The third floor contains paintings, drawings, sculptures, set designs, manuscripts, illustrated books, photographs, as well as furnishings from the Hadjikyriakos-Ghika houses on the island of Hydra and on Kriezotou Street. The next two floors, which were preserved in their initial form, allow visitors to become familiar with the artist’s personal world: the impressive drawing room with its avant-garde architectural design, the living room, his father’s office with the family portraits and heirlooms, the dining room with the large-scale oil-painting Kifissia, and, naturally, the artist’s studio, an imposing space, where easels and painting supplies coexist with old furniture and artifacts from his journeys.
Visitors can also tour an original multimedia application, entitled Nikos Hadjikyriakos-Ghika and the Thirties Generation, designed by the Information Technology Department of the Benaki Museum, which contains all his works and provides information about the artist’s life and work both in Greece and in Europe.
The Library forms a significant part of the Gallery, and contains rare illustrated editions and more than 7,000 volumes mainly on Art History, as well as the artist’s Photography archive, with a wealth of material that has undergone classification.
The collection of Prehistoric, Ancient Greek and Roman antiquities which is formed through the contributions of several Greek and foreign donors, as well as from the reserves of other museums, covers a vast chronological period stretching from the dawn of prehistory to the end of the Roman era.
The Byzantine collection links the ancient Greek world to that of modern Greece.

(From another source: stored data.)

Calculated properties

| Crystal | Space group | Case | Method | Remark | Result |
|---|---|---|---|---|---|
| zero-bias junction of w-AlN(0001) with O-terminated RuO2(100) on both sides | - | 8 cation planes thick, rutile RuO2 strained to fit the film, single domain, planes counted from the interface that the polarization points away from | r2SCAN+rVV10 | not checked against measurements; an electrode reconstructed; an interface reacted | cation ⟨q_Bader⟩ in cation layer 7 2.40 e; cation ⟨q_Bader⟩ in cation layer 8 2.39 e |
| tetragonal zirconia | - | palladium atom occupying a zirconium lattice site | DD-RSH-CAM | less sure for a partly filled d or f shell; an unsure finite-size correction | (6+/2+) level relative to the valence band maximum 1.59 eV; (6+/2+) level's depth below the conduction band minimum 5.08 eV |
| Ru | P63/mmc | solute Ag on the (0001) surface, unreconstructed, with the B step (close-packed, with a triangular microfacet), on the vicinal (01-19) surface with terraces 10.5 Å wide on average, between A and B steps in turn, one Ag per 8.1 Å of step, with Ag in place of a top-layer Ru atom at the step's foot | GGA-PBEsol | - | vertical distance above the unrelaxed step edge -1.97 Å; lateral offset from the unrelaxed step edge toward the lower terrace 0.89 Å; shortest Ag-Ru interatomic distance 2.66 Å |
| H_O (one H on an O site) in amorphous In-Ga-Zn oxide with In:Ga:Zn = 2:3:1 | - | charge 0, with H bonded to Ga at 1.62 Å, In at 2.17 Å, and 2.66 Å from the nearest O | r²SCAN | a learned potential made the glass | q_Bader(H) -0.48 e |
| SnClBr⁻ formation by electron attachment to gas-phase SnCl2Br with loss of a neutral chlorine atom | - | - | B2GP-PLYP-D3(BJ)//ωB97X-D3(BJ) | not checked against measurements | thermochemical threshold at 0 K 0.17 eV |
| Al3Pd2 | P-3m1, No. 164 | D513 structure, in tension along [0001], other stresses relaxed | GGA-PBEsol | - | σ_true at 1% tensile strain 2.23 GPa; σ_true at 2.5% tensile strain 5.25 GPa; σ_true at 5% tensile strain 9.03 GPa; σ_true at 7.5% tensile strain 11.7 GPa; σ_true at 10% tensile strain 13.6 GPa; σ_true at 12.5% tensile strain 14.9 GPa |
| Σ15 (5-12)[11-2] symmetric tilt grain boundary in fcc Rh | - | - | r²SCAN | - | site-to-nucleus distance of the largest interstitial site 2.28 Å |
| isolated neutral Nb–La diatomic system | - | lowest electronic state found, relative to the separate atoms | scalar-relativistic PBE0 | not checked against measurements | interaction energy ΔE_int at 0.8 Å 632.3 eV; interaction energy ΔE_int at 0.9 Å 400.6 eV; interaction energy ΔE_int at 1 Å 260.2 eV; interaction energy ΔE_int at 1.1 Å 168.2 eV; interaction energy ΔE_int at 1.2 Å 109.7 eV; interaction energy ΔE_int at 1.3 Å 70.70 eV |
Simulation summary

rhombohedral AlGa2BAs4 (R3m) / r2SCAN0+SOC / calculated bandgap energy 1.57 eV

{"formula": "tetragonal Bi3Au2La5Sb2(001)", "sg": "I4/mmm", "xc": "r²SCAN", "remark": "on the LaSb side of (001), next to La and Sb", "activation barrier Ea for H2(ads) dissociation calculated with the r2SCAN functional [eV]": 1.04, "r2SCAN H2(g) dissociative chemisorption barrier [eV]": 0.92, "ETS(H2 dissociation, r²SCAN) [eV]": 0.92}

Calculated properties

compound	system	functional	remark	ruthenium 3d5/2 electron binding energy below the Fermi level after calibration against a single experimental peak [eV]	ΔE_B(Ru 3d5/2) relative to the substrate line [eV]
Ru(0001) with 1 ML of H in fcc sites	surface Ru atom (bonded to 3 H and 9 Ru, and to C of the adsorbate; level with the adsorbate-free surface's top heavy atom) beside reacted C2H2 (turned into C2H3 (with H from the slab, on Ru)), θ = 0.99 nm⁻²	PBEsol ΔSCF on r²SCAN+rVV10 geometries	other products may be lower	279.89	-0.10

DFT results

Compound	Theory	Result
monoclinic Cu2SiS3(010)/SiO2(100) (I-42d)	r²SCAN+rVV10	shortest film–substrate distance 1.62 angstrom
I4/m Nb5Se4(100) on Fm-3m Fe3Si(110)	r²SCAN+rVV10	work of separation 1.60 J/m²; shortest film–substrate distance 2.35 angstrom; work function difference (Nb5Se4 minus Fe3Si) -0.715 eV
DFT results

PBEsol+D3(BJ)+U run on ordered EuZn2Si1.5Ge0.5 [#38] (remark: doubtful: it includes the strain energy of another functional's geometry) finished: ΔH_mix relative to EuZn2Si2 (I4/mmm) and EuZn2Ge2 (I4/mmm) = 2.179 meV atom⁻¹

melt-quenched amorphous InGaZnO4 (quench rate 270 K/ps), O atom (bonded to 1 In and 2 Ga; 3.01 Å from the defect) at interstitial H (charge -1; as a hydroxyl; nearest metals Ga at 2.2 Å, Ga at 2.3 Å, Ga at 2.6 Å, Zn at 2.7 Å and Ga at 2.8 Å); HSE06 on r²SCAN geometries (remark: such values missed their lab check; a learned potential made the glass; metals trap two of the electrons, and in HSE06 such forms are almost never as stable as charge +1; includes a lasting rearrangement of the glass); quadrupole coupling C_Q of ¹⁷O 5.88 MHz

First-principles data

Task: estimate the r2SCAN+U result for orthorhombic PbCo(SeO3)2 (Pna2_1, orthorhombic).
Answer: ΔE to next VB (same spin) 0.10 eV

The collection is exceptionally rich, although it is not representative of all the different artistic tendencies and currents which flourished during the thousand-year Byzantine Empire, and is divided into two groups.
The Benaki Museum collection of Islamic art, which includes examples of all its local variations from as far as India, Persia, Mesopotamia, Asia Minor, the Middle East, Arabia, Egypt, North Africa, Sicily and Spain, ranks among the most important in the world.
The collections of ecclesiastical and secular art cover the historical period from the 15th to the 19th century and provide evidence of the high level of culture in the Greek world during the Frankish and Ottoman occupations.
Whilst the nucleus of this collection is made up of works from Antonis Benakis' personal collection, the bulk of it is derived from the donation made by Damianos Kyriazis in 1953, as well as from subsequent gifts and bequests made by many other friends of the Museum. It includes a total of almost 6000 paintings and drawings by mainly European artists of the 17th to 19th centuries, as well as works by Greek artists of the 19th and 20th centuries.
The Maria Argyriadi donation is the core of the Department of Childhood, Toys and Games, which was founded in 1991.